--- What needs to be done ---
From the line containing "Å³/atom (diffraction) |" through the last line of the entries below, repeat each line word for word and leave out the rest.

--- Excerpted records ---
==============================

compound & symmetry & theory & C$_{44}$ [GPa] & Poisson's ratio (Hill) & polycrystalline P-wave velocity [km/s] & transverse wave speed c$_T$ in a polycrystalline solid [km/s] & Debye temperature derived from elastic moduli [K] \\
\hline
tetragonal TiZn$_2$Te$_4$ & I$\bar{4}$2m, No. 121 & PET-OMAD-S (machine-learned potential) & 13.80 & 0.301 & 2.764 & 1.476 & 158.2 \\
tetragonal ordered Mg$_{0.5}$Cd$_{0.5}$S & P4/mmm, No. 123 & LDA & 43.05 & 0.274 & 5.737 & 3.200 & 403.6 \\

Calculated properties

| Formula | Symmetry | System | Functional | Result | measured |
|---|---|---|---|---|---|
| Cs8Sb2O9 | P-1 | interstitial O | r2SCAN | binding energy E$_{b}$ of one inserted O atom 1.22 eV; relaxation volume of one O interstitial 7.4 Å3; M$_{tot}$(host cell + one O atom) − M$_{tot}$(host cell) 0.00 μ_B | - |
| AuBa | Pm$\bar{3}$m | - | PBE | mean atomic volume 32.5 Å³ per atom | AuBa (Pnma): volume 32.83 Å³/atom (diffraction) |
| BaIrPt$_{2}$Th$_{2}$ | Cmcm | - | PBE | enthalpy of formation -0.90 eV atom⁻¹ | - |
| SiHMe(N1CCC1)2, 150 °C | - | - | B3LYP-D3(BJ) saddle energies with OrbMol vibrations in transition-state theory and a hole-coating simulation | log10 of the dose required to coat the hole (Pa·s) 3.12; log10 of the fractional coverage θ on the less reactive surface -9.34 | - |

==============================

--- Completed task ---
| AuBa | Pm$\bar{3}$m | - | PBE | mean atomic volume 32.5 Å³ per atom | AuBa (Pnma): volume 32.83 Å³/atom (diffraction) |
| BaIrPt$_{2}$Th$_{2}$ | Cmcm | - | PBE | enthalpy of formation -0.90 eV atom⁻¹ | - |
| SiHMe(N1CCC1)2, 150 °C | - | - | B3LYP-D3(BJ) saddle energies with OrbMol vibrations in transition-state theory and a hole-coating simulation | log10 of the dose required to coat the hole (Pa·s) 3.12; log10 of the fractional coverage θ on the less reactive surface -9.34 | - |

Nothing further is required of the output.